Banks, Corruption, Financial Services, Latvia, Legislation, USA

International Internet Magazine. Baltic States news & analytics Thursday, 25.04.2024, 00:45

FinCEN: management of ABLV Bank used bribery to influence Latvian officials

BC, Riga, 14.02.2018.Print version
The management of ABLV Bank used bribery to influence Latvian officials when challenging enforcement actions and perceived threats to their high-risk business, the Financial Crimes Enforcement Network (FinCEN) of the U.S. Department of Treasury says in a report, cites LETA.

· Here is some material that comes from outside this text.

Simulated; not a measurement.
{"series": "The 180° wall on (21-30), an IDB* with a kink every 2½ cells, whose step moves those kinks, in AlN, on its own relaxed lattice, with a defect at (0.333, 0.667, 0) and (0.333, 0.667, 0.5) of the non-polar parent's cell, in a supercell of 216 sites", "what_changes": "the defect", "about": "These values are gathered from the members' own records, and the series may have further members that aren't given here. A pair of members is compared in the methods that have both. The methods disagree on it if two put it in opposite orders, each by more than any stated margin, and it's otherwise too close to tell if one is within that margin. Signs are counted likewise. A percentage is null where the mean size is within the margin. Agreement between methods doesn't show that they're right.", "quantities": [{"quantity": "the defect's binding energy to the wall, in eV", "methods_and_checks": ["Plane-wave PAW DFT at 0 K in the DFT code. The structures are r²SCAN+rVV10's, and the other methods are single points on those, scaled to their own lattices. No measured binding energy was found. In cells of about twice the area, those of 20 defects in wurtzites changed by 8% on average, three in PbTiO₃ by 26% and seven in HfO₂ by 25%."], "members": [{"member": "Sc in place of Al paired with O in place of N, with a charge of +1", "r²SCAN+rVV10": 0.146, "r²SCAN": 0.139, "PBEsol": 0.149, "LDA": 0.153, "HSE06": 0.157}, {"member": "Sc in place of Al paired with a vacancy of N, with a charge of +1", "r²SCAN+rVV10": 0.223, "r²SCAN": 0.214, "PBEsol": 0.242, "LDA": 0.256, "HSE06": 0.243}], "agreement": {"margin": 0.02, "all methods": {"on_each_member's_sign": {"agree": 2, "disagree": 0}, "on_each_pair's_order": {"agree": 1, "disagree": 0}}, "r²SCAN against r²SCAN+rVV10": {"on_each_member's_sign": {"agree": 2, "disagree": 0}, "on_each_pair's_order": {"agree": 1, "disagree": 0}, "mean_difference": -0.008, "mean_absolute_difference_as_percent_of_the_mean_size": 4.3, "mean_absolute_difference_in_changes_between_members_as_percent_of_their_mean_size": 2.6}, "PBEsol against r²SCAN+rVV10": {"on_each_member's_sign": {"agree": 2, "disagree": 0}, "on_each_pair's_order": {"agree": 1, "disagree": 0}, "mean_difference": 0.011, "mean_absolute_difference_as_percent_of_the_mean_size": 6.0, "mean_absolute_difference_in_changes_between_members_as_percent_of_their_mean_size": 20.8}, "LDA against r²SCAN+rVV10": {"on_each_member's_sign": {"agree": 2, "disagree": 0}, "on_each_pair's_order": {"agree": 1, "disagree": 0}, "mean_difference": 0.02, "mean_absolute_difference_as_percent_of_the_mean_size": 10.8, "mean_absolute_difference_in_changes_between_members_as_percent_of_their_mean_size": 33.8}, "HSE06 against r²SCAN+rVV10": {"on_each_member's_sign": {"agree": 2, "disagree": 0}, "on_each_pair's_order": {"agree": 1, "disagree": 0}, "mean_difference": 0.0155, "mean_absolute_difference_as_percent_of_the_mean_size": 8.4, "mean_absolute_difference_in_changes_between_members_as_percent_of_their_mean_size": 11.7}}}, {"quantity": "the barrier of the step through the defect, as the mean of its two directions, less the clean wall's, in eV", "methods_and_checks": ["Plane-wave PAW DFT at 0 K in the DFT code. The structures are r²SCAN+rVV10's, and the other methods are single points on those, scaled to their own lattices. These barriers are for a periodic cell, and none has been checked against a measurement. In AlN eight defects' effects on one changed by 100% of their mean size, on average, in a cell of twice the area."], "members": [{"member": "Sc in place of Al paired with O in place of N, with a charge of +1", "r²SCAN+rVV10": -0.34, "r²SCAN": -0.328, "PBEsol": -0.324, "LDA": -0.341, "HSE06": -0.321}, {"member": "Sc in place of Al paired with a vacancy of N, with a charge of +1", "r²SCAN+rVV10": -0.424, "r²SCAN": -0.413, "PBEsol": -0.411, "LDA": -0.428, "HSE06": -0.405}], "agreement": {"margin": 0.02, "all methods": {"on_each_member's_sign": {"agree": 2, "disagree": 0}, "on_each_pair's_order": {"agree": 1, "disagree": 0}}, "r²SCAN against r²SCAN+rVV10": {"on_each_member's_sign": {"agree": 2, "disagree": 0}, "on_each_pair's_order": {"agree": 1, "disagree": 0}, "mean_difference": 0.0115, "mean_absolute_difference_as_percent_of_the_mean_size": 3.0, "mean_absolute_difference_in_changes_between_members_as_percent_of_their_mean_size": 1.2}, "PBEsol against r²SCAN+rVV10": {"on_each_member's_sign": {"agree": 2, "disagree": 0}, "on_each_pair's_order": {"agree": 1, "disagree": 0}, "mean_difference": 0.0145, "mean_absolute_difference_as_percent_of_the_mean_size": 3.8, "mean_absolute_difference_in_changes_between_members_as_percent_of_their_mean_size": 3.6}, "LDA against r²SCAN+rVV10": {"on_each_member's_sign": {"agree": 2, "disagree": 0}, "on_each_pair's_order": {"agree": 1, "disagree": 0}, "mean_difference": -0.0025, "mean_absolute_difference_as_percent_of_the_mean_size": 0.7, "mean_absolute_difference_in_changes_between_members_as_percent_of_their_mean_size": 3.6}, "HSE06 against r²SCAN+rVV10": {"on_each_member's_sign": {"agree": 2, "disagree": 0}, "on_each_pair's_order": {"agree": 1, "disagree": 0}, "mean_difference": 0.019, "mean_absolute_difference_as_percent_of_the_mean_size": 5.0, "mean_absolute_difference_in_changes_between_members_as_percent_of_their_mean_size": 0.0}}}, {"quantity": "the highest climb to pass the defect, in the harder direction, less the clean wall's barrier, in eV", "methods_and_checks": ["Plane-wave PAW DFT at 0 K in the DFT code. The structures are r²SCAN+rVV10's, and the other methods are single points on those, scaled to their own lattices. These barriers are for a periodic cell, and none has been checked against a measurement. In AlN eight defects' effects on one changed by 100% of their mean size, on average, in a cell of twice the area."], "members": [{"member": "Sc in place of Al paired with O in place of N, with a charge of +1", "r²SCAN+rVV10": 0.523, "r²SCAN": 0.514, "PBEsol": 0.478, "LDA": 0.494, "HSE06": 0.522}, {"member": "Sc in place of Al paired with a vacancy of N, with a charge of +1", "r²SCAN+rVV10": 0.563, "r²SCAN": 0.553, "PBEsol": 0.508, "LDA": 0.539, "HSE06": 0.566}], "agreement": {"margin": 0.02, "all methods": {"on_each_member's_sign": {"agree": 2, "disagree": 0}, "on_each_pair's_order": {"agree": 1, "disagree": 0}}, "r²SCAN against r²SCAN+rVV10": {"on_each_member's_sign": {"agree": 2, "disagree": 0}, "on_each_pair's_order": {"agree": 1, "disagree": 0}, "mean_difference": -0.0095, "mean_absolute_difference_as_percent_of_the_mean_size": 1.7, "mean_absolute_difference_in_changes_between_members_as_percent_of_their_mean_size": 2.5}, "PBEsol against r²SCAN+rVV10": {"on_each_member's_sign": {"agree": 2, "disagree": 0}, "on_each_pair's_order": {"agree": 1, "disagree": 0}, "mean_difference": -0.05, "mean_absolute_difference_as_percent_of_the_mean_size": 9.2, "mean_absolute_difference_in_changes_between_members_as_percent_of_their_mean_size": 25.0}, "LDA against r²SCAN+rVV10": {"on_each_member's_sign": {"agree": 2, "disagree": 0}, "on_each_pair's_order": {"agree": 1, "disagree": 0}, "mean_difference": -0.0265, "mean_absolute_difference_as_percent_of_the_mean_size": 4.9, "mean_absolute_difference_in_changes_between_members_as_percent_of_their_mean_size": 12.5}, "HSE06 against r²SCAN+rVV10": {"on_each_member's_sign": {"agree": 2, "disagree": 0}, "on_each_pair's_order": {"agree": 1, "disagree": 0}, "mean_difference": 0.001, "mean_absolute_difference_as_percent_of_the_mean_size": 0.4, "mean_absolute_difference_in_changes_between_members_as_percent_of_their_mean_size": 10.0}}}]}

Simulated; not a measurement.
{"material": "amorphous SiO₂/largely crystalline HfO₂ with an oxide layer of 75% Pb and 25% Cs", "family": "dipole layers between amorphous silica and largely crystalline hafnia", "design": {"dopant": "Cs", "codopant": "Pb", "share": 75}, "added_cations_1e14_per_cm2": {"Cs": 1.81, "Pb": 5.44}, "method": "Learned potentials made this structure. NEP89 quenched the two films, and PET-MAD relaxed them, and then, with every mass set to 25 u, melted the middle of the stack at 5000 K, held it at 3200 K for 4.5 ps, cooled it to 1400 K in 9 ps and then to 100 K, and relaxed it. r²SCAN at 500 eV (PAW, Γ point, dipole correction) then relaxed it for up to 12 steps, towards 0.12 eV/Å. Atoms tagged 0 stayed where the potentials put them, and those tagged 2 moved as one body. The undoped stacks' and crystalline oxides' values were calculated beforehand in the DFT code, with the same PAW files. A threshold shift is the vacuum step of a blank, which is the same stack with a layer of HfO₂, less this stack's.", "check_against_measurements": "This method missed its check: for six elements, differences between mean shifts were 0.32 V off, where 0.25 was allowed and predicting no change gives 0.44. That supports a large change's direction, and not its size. The other quantities are unchecked. No measured shift was compared for Cs. No measured shift was compared for Pb.", "limits": "There is no silicon channel, gate metal or fixed charge, and the layer was put at the interface by hand. The potentials have no explicit long-range electrostatics. PET-MAD's energies favour large dipoles more than r²SCAN's do, so it probably exaggerates differences between layers. The slab's free faces can set its gap. The melt's height is fixed by an assumed volume for each oxide, which the added thickness mostly repeats.", "note": "This is one small glass. Its step scatters from glass to glass by 0.6 to 1.2 V, depending on the layer, so only the mean of many is a prediction. A state's shares are as the DFT code divides it among the atoms, and another division would give other shares.", "zero_of_the_shifts": "The blank only adds HfO₂ to HfO₂, which should shift nothing, yet its vacuum step lies 0.26 ± 0.05 V from that of the stack with no layer, for an unknown cause. So the zero of these shifts is unsure by about that much, and those from the blank were mostly more negative than the measured ones.", "threshold_shift_of_all_cells_V": {"mean": -1.32, "standard_error": 0.08, "cells": 127, "mean_from_the_stack_with_no_layer": -1.052}, "r2SCAN": {"vacuum_step_hafnia_less_silica_eV": -0.757, "slab_gap_eV": 3.344, "highest_filled_state_shares": {"Si": 0.0, "O": 0.75, "Hf": 0.04, "Pb": 0.2, "Cs": 0.01}, "lowest_empty_state_shares": {"Si": 0.02, "O": 0.43, "Hf": 0.03, "Pb": 0.49, "Cs": 0.02}, "threshold_shift_V": -1.155, "largest_force_left_eV_per_angstrom": 0.098, "dopants": {"Cs": {"effective_coordination_number": 6.94, "oxygen_bond_angstrom": 3.232, "share_of_its_oxygens_on_Si": 0.71, "share_of_its_oxygens_on_Hf": 0.43}, "Pb": {"effective_coordination_number": 3.43, "oxygen_bond_angstrom": 2.346, "share_of_its_oxygens_on_Si": 0.38, "share_of_its_oxygens_on_Hf": 0.69}}, "Si_O_Si_bridges": 44, "oxygens_on_one_Si": 8, "O_O_bonds": 0}, "structure_from_the_learned_potentials": {"cell_angstrom": [10.5, 10.5, 30.0], "elements": "Si Si O O O O Si Si O Si Si Si O O Si O O O O O Si Si Si O Si Si O O Si Si O Si O O O O O Si Si O O O O O O O O O O O Si O Si O O O Si O O O Si O O O O O O O O Si Si O O O O O O O O Hf Hf O Hf Hf O O Hf O O Hf Hf O O O Hf O O O O O O O Hf O O Hf Hf Hf Hf O O Hf Hf O O O Hf Hf O O O O O O Hf O O Hf Hf O O O O Hf O O Hf O O O Hf O Hf O Pb O O Pb Pb Pb O O O Cs O Pb O Cs Pb", "tags": "010100010111011111010101011000001110111100011011101101011010000110011010122222112222222112211212121211111112222112212221112122121212211111221111111111111111111", "positions_angstrom": [[0.085, 1.847, 6.362], [1.057, 8.162, 9.394], [5.733, 1.923, 9.025], [2.025, 3.95, 11.746], [9.48, 2.924, 5.731], [9.494, 8.159, 6.302], [8.336, 3.964, 6.358], [3.007, 0.821, 11.201], [6.788, 7.422, 6.072], [3.611, 4.225, 11.3], [6.368, 3.902, 13.083], [5.246, 0.886, 10.236], [6.843, 3.628, 5.783], [3.75, 5.775, 10.911], [4.351, 7.224, 11.248], [5.465, 0.845, 19.009], [5.685, 7.304, 12.131], [1.652, 1.629, 10.841], [8.656, 5.58, 6.253], [7.839, 7.848, 13.476], [0.212, 9.227, 6.653], [0.769, 2.96, 11.263], [4.4, 2.756, 8.63], [10.233, 2.674, 12.504], [8.275, 7.118, 6.734], [8.766, 7.672, 9.771], [1.376, 8.988, 10.749], [4.267, 8.167, 5.291], [3.259, 9.254, 6.041], [3.869, 7.798, 8.409], [1.657, 8.867, 5.93], [5.261, 3.991, 6.044], [6.153, 3.632, 14.629], [8.002, 6.918, 10.953], [2.646, 10.392, 12.48], [4.216, 2.88, 5.419], [6.545, 0.034, 10.622], [8.801, 1.902, 12.867], [7.238, 6.853, 12.389], [3.684, 3.38, 9.908], [1.594, 2.156, 5.813], [10.28, 0.24, 6.166], [2.362, 7.375, 8.837], [4.675, 7.93, 9.814], [3.793, 0.134, 9.904], [8.092, 7.309, 8.354], [8.476, 1.477, 9.456], [0.656, 3.132, 17.632], [7.173, 5.301, 12.832], [3.715, 9.208, 7.611], [2.115, 3.833, 17.467], [8.711, 9.293, 9.961], [5.203, 6.975, 5.97], [2.178, 4.79, 16.185], [8.313, 3.641, 7.938], [8.778, 0.552, 11.896], [8.171, 0.228, 10.431], [0.012, 2.103, 7.964], [10.318, 7.174, 9.741], [4.516, 6.73, 7.41], [3.172, 1.799, 6.09], [5.078, 5.465, 5.344], [3.427, 1.845, 7.701], [0.969, 8.56, 13.444], [10.233, 3.418, 10.056], [3.462, 0.288, 5.534], [4.916, 3.97, 7.656], [4.495, 1.503, 11.611], [8.831, 1.306, 14.349], [9.313, 2.744, 8.832], [1.964, 8.897, 12.269], [0.502, 9.185, 8.272], [7.923, 7.952, 18.84], [4.343, 4.277, 22.897], [1.866, 2.521, 24.654], [4.676, 6.026, 24.708], [9.925, 2.519, 24.709], [1.867, 6.024, 24.655], [5.787, 2.494, 20.88], [9.151, 6.225, 18.713], [3.233, 9.523, 23.181], [7.115, 9.525, 24.653], [5.82, 7.772, 24.283], [0.569, 4.269, 24.284], [4.343, 0.774, 22.897], [1.815, 7.774, 22.696], [0.568, 7.77, 24.283], [8.611, 2.666, 17.125], [2.743, 7.744, 18.946], [0.571, 0.77, 24.284], [8.484, 9.522, 23.181], [3.414, 2.854, 17.609], [4.688, 6.094, 17.24], [9.595, 0.771, 22.896], [4.263, 2.374, 19.434], [7.066, 7.77, 22.696], [2.98, 0.663, 19.179], [1.866, 9.522, 24.654], [10.416, 5.913, 17.232], [7.117, 6.025, 24.656], [5.721, 9.632, 20.807], [2.912, 9.424, 21.046], [7.08, 4.12, 20.609], [8.172, 0.825, 18.983], [0.241, 5.952, 20.496], [1.424, 7.796, 20.505], [1.453, 4.419, 20.695], [3.232, 6.026, 23.182], [5.818, 0.772, 24.284], [4.675, 9.522, 24.708], [7.113, 2.522, 24.653], [4.273, 9.505, 19.329], [9.481, 9.586, 19.032], [9.926, 6.02, 24.706], [1.815, 4.273, 22.698], [4.745, 9.142, 17.47], [8.482, 2.52, 23.182], [8.483, 6.021, 23.181], [4.673, 2.526, 24.709], [8.271, 9.556, 20.971], [2.989, 2.593, 20.999], [0.404, 9.543, 20.74], [9.593, 4.268, 22.897], [8.295, 2.455, 21.021], [3.233, 2.525, 23.181], [7.065, 0.772, 22.697], [0.254, 0.702, 18.906], [5.818, 4.274, 24.285], [9.566, 2.414, 18.941], [7.063, 4.274, 22.698], [7.793, 6.079, 20.946], [1.816, 0.775, 22.696], [9.594, 7.772, 22.894], [6.954, 7.97, 20.637], [8.675, 4.277, 19.308], [2.934, 5.988, 21.045], [6.88, 0.807, 20.562], [2.355, 4.741, 18.865], [4.344, 7.774, 22.895], [9.925, 9.52, 24.708], [1.529, 0.739, 20.55], [0.488, 2.674, 20.485], [4.05, 6.059, 19.14], [5.258, 7.466, 19.754], [7.697, 0.776, 16.511], [7.436, 2.755, 12.484], [0.022, 7.866, 18.919], [6.06, 4.121, 16.827], [9.46, 9.233, 14.284], [9.501, 4.328, 15.888], [9.308, 9.791, 16.99], [4.9, 3.968, 12.277], [7.792, 5.667, 17.178], [5.562, 10.076, 13.687], [3.266, 7.933, 12.214], [1.783, 6.911, 16.587], [5.318, 4.459, 19.501], [1.838, 0.416, 16.377], [6.244, 7.681, 16.74]]}, "structure_after_r2SCAN": {"cell_angstrom": [10.5, 10.5, 30.0], "elements": "Si Si O O O O Si Si O Si Si Si O O Si O O O O O Si Si Si O Si Si O O Si Si O Si O O O O O Si Si O O O O O O O O O O O Si O Si O O O Si O O O Si O O O O O O O O Si Si O O O O O O O O Hf Hf O Hf Hf O O Hf O O Hf Hf O O O Hf O O O O O O O Hf O O Hf Hf Hf Hf O O Hf Hf O O O Hf Hf O O O O O O Hf O O Hf Hf O O O O Hf O O Hf O O O Hf O Hf O Pb O O Pb Pb Pb O O O Cs O Pb O Cs Pb", "tags": "010100010111011111010101011000001110111100011011101101011010000110011010122222112222222112211212121211111112222112212221112122121212211111221111111111111111111", "positions_angstrom": [[0.085, 1.847, 6.362], [1.055, 8.159, 9.393], [5.733, 1.923, 9.025], [2.033, 3.947, 11.733], [9.48, 2.924, 5.731], [9.494, 8.159, 6.302], [8.336, 3.964, 6.358], [3.005, 0.824, 11.173], [6.788, 7.422, 6.072], [3.613, 4.241, 11.284], [6.401, 3.877, 12.99], [5.254, 0.882, 10.236], [6.843, 3.628, 5.783], [3.711, 5.797, 10.91], [4.366, 7.225, 11.232], [5.454, 1.049, 18.652], [5.696, 7.262, 12.113], [1.666, 1.644, 10.781], [8.656, 5.58, 6.253], [7.789, 7.771, 13.562], [0.212, 9.227, 6.653], [0.785, 2.967, 11.23], [4.4, 2.756, 8.63], [10.259, 2.667, 12.468], [8.275, 7.118, 6.734], [8.777, 7.687, 9.76], [1.357, 8.968, 10.761], [4.267, 8.167, 5.291], [3.259, 9.254, 6.041], [3.869, 7.798, 8.409], [1.657, 8.867, 5.93], [5.261, 3.991, 6.044], [6.195, 3.588, 14.531], [8.038, 6.992, 10.984], [2.601, 10.426, 12.458], [4.216, 2.88, 5.419], [6.554, 0.026, 10.605], [8.826, 1.889, 12.792], [7.25, 6.835, 12.397], [3.682, 3.4, 9.891], [1.594, 2.156, 5.813], [10.28, 0.24, 6.166], [2.362, 7.375, 8.837], [4.696, 7.924, 9.797], [3.804, 0.122, 9.894], [8.092, 7.309, 8.354], [8.462, 1.481, 9.422], [0.663, 3.319, 17.295], [7.22, 5.256, 12.726], [3.715, 9.208, 7.611], [2.115, 4.04, 17.118], [8.727, 9.31, 9.888], [5.203, 6.975, 5.97], [2.163, 4.991, 15.831], [8.313, 3.641, 7.938], [8.826, 0.544, 11.83], [8.178, 0.225, 10.391], [0.012, 2.103, 7.964], [10.32, 7.162, 9.716], [4.516, 6.73, 7.41], [3.172, 1.799, 6.09], [5.078, 5.465, 5.344], [3.427, 1.845, 7.701], [1.042, 8.537, 13.495], [10.232, 3.43, 10.039], [3.462, 0.288, 5.534], [4.916, 3.97, 7.656], [4.493, 1.5, 11.603], [8.869, 1.294, 14.267], [9.313, 2.744, 8.832], [1.969, 8.902, 12.276], [0.502, 9.185, 8.272], [7.915, 8.133, 18.536], [4.291, 4.478, 22.562], [1.814, 2.723, 24.32], [4.623, 6.228, 24.374], [9.873, 2.72, 24.374], [1.814, 6.225, 24.321], [5.751, 2.684, 20.533], [9.152, 6.412, 18.437], [3.18, 9.724, 22.847], [7.063, 9.726, 24.318], [5.768, 7.974, 23.948], [0.517, 4.47, 23.95], [4.291, 0.976, 22.563], [1.763, 7.975, 22.361], [0.516, 7.971, 23.948], [8.603, 2.874, 16.798], [2.722, 7.937, 18.604], [0.519, 0.971, 23.95], [8.431, 9.724, 22.847], [3.42, 3.067, 17.26], [4.746, 6.247, 16.938], [9.543, 0.972, 22.562], [4.238, 2.564, 19.099], [7.013, 7.971, 22.361], [2.964, 0.868, 18.835], [1.814, 9.723, 24.32], [10.415, 6.082, 16.954], [7.065, 6.226, 24.321], [5.698, 9.836, 20.456], [2.881, 9.623, 20.695], [7.055, 4.316, 20.291], [8.165, 1.026, 18.657], [0.22, 6.124, 20.15], [1.419, 7.991, 20.173], [1.448, 4.604, 20.353], [3.18, 6.227, 22.847], [5.766, 0.974, 23.949], [4.622, 9.724, 24.374], [7.061, 2.723, 24.319], [4.262, 9.702, 18.967], [9.46, 9.766, 18.748], [9.874, 6.222, 24.372], [1.763, 4.474, 22.364], [4.734, 9.318, 17.122], [8.43, 2.721, 22.848], [8.43, 6.222, 22.847], [4.62, 2.727, 24.375], [8.24, 9.753, 20.64], [2.956, 2.792, 20.659], [0.377, 9.74, 20.42], [9.541, 4.47, 22.563], [8.253, 2.648, 20.708], [3.18, 2.726, 22.847], [7.013, 0.973, 22.363], [0.236, 0.878, 18.558], [5.765, 4.475, 23.95], [9.561, 2.606, 18.593], [7.01, 4.475, 22.364], [7.782, 6.276, 20.622], [1.763, 0.976, 22.362], [9.541, 7.973, 22.56], [6.918, 8.165, 20.313], [8.654, 4.455, 18.991], [2.892, 6.201, 20.709], [6.853, 1.008, 20.227], [2.346, 4.942, 18.516], [4.292, 7.976, 22.56], [9.873, 9.721, 24.374], [1.51, 0.932, 20.206], [0.465, 2.87, 20.139], [4.035, 6.262, 18.802], [5.239, 7.672, 19.414], [7.583, 0.987, 16.276], [7.456, 2.719, 12.388], [0.014, 8.062, 18.602], [6.125, 4.276, 16.668], [9.43, 9.264, 14.3], [9.511, 4.551, 15.572], [9.212, 9.926, 16.683], [4.925, 3.971, 12.215], [7.8, 5.861, 16.884], [5.45, 10.035, 13.685], [3.32, 8.005, 12.181], [1.76, 7.121, 16.266], [5.28, 4.697, 19.257], [1.815, 0.702, 15.992], [6.322, 7.83, 16.459]]}, "run_times": ["melt and quench of 2 cells with the learned potential PET-MAD, 64 runs (159 atoms): 3,173 to 6,071 s each on 4 vCPUs (AMD EPYC).", "r²SCAN relaxation, 127 runs (159 atoms): 117 to 1,198 s each on 16 vCPUs (AMD EPYC, Intel Xeon).", "HSE06 single point, 4 runs (159 atoms): 474 to 796 s each on 16 vCPUs (AMD EPYC, Intel Xeon)."]}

According to the FinCEN report, ABLV Bank’s business practices enable the provision of financial services to clients seeking to evade financial regulatory requirements. Bank executives and employees are complicit in their clients’ illicit financial activities, including money laundering and the use of shell companies to conceal the true nature of illicit transactions and the identities of those responsible.

 

“ABLV is considered innovative and forward leaning in its approaches to circumventing financial regulations. The bank proactively pushes money laundering and regulatory circumvention schemes to its client base and ensures that fraudulent documentation produced to support financial schemes, some of which is produced by bank employees themselves, is of the highest quality,” the U.S. authority says in the report.

 

In 2014, ABLV Bank was involved in the theft of over USD 1 billion in assets from three Moldovan banks, BC Unibank S.A., Banca Sociala S.A., and Banca de Economii S.A., in which criminals took over the three Moldovan banks using a non-transparent ownership structure, partly financed by loans from off shore entities banking at ABLV, FinCEN said.

 

Previously, ABLV Bank developed a scheme to assist customers in circumventing foreign currency controls, in which the bank disguised illegal currency trades as international trade transactions using fraudulent documentation and shell company accounts.

 

As reported, FinCEN has proposed sanctions against ABLV Bank for its role in money laundering schemes that have been facilitating transactions for parties connected to North Korea’s nuclear program and illegal activities in Azerbaijan, Russia and Ukraine.

 

Representatives of ABLV Bank, meanwhile, indicated that the FinCEN report is the department’s proposal which can be objected to within 60 days. The Latvian bank is currently weighing its options as it hopes to persuade FinCEN to revise its proposal. “The bank will make every effort to disprove the allegations,” the bank said.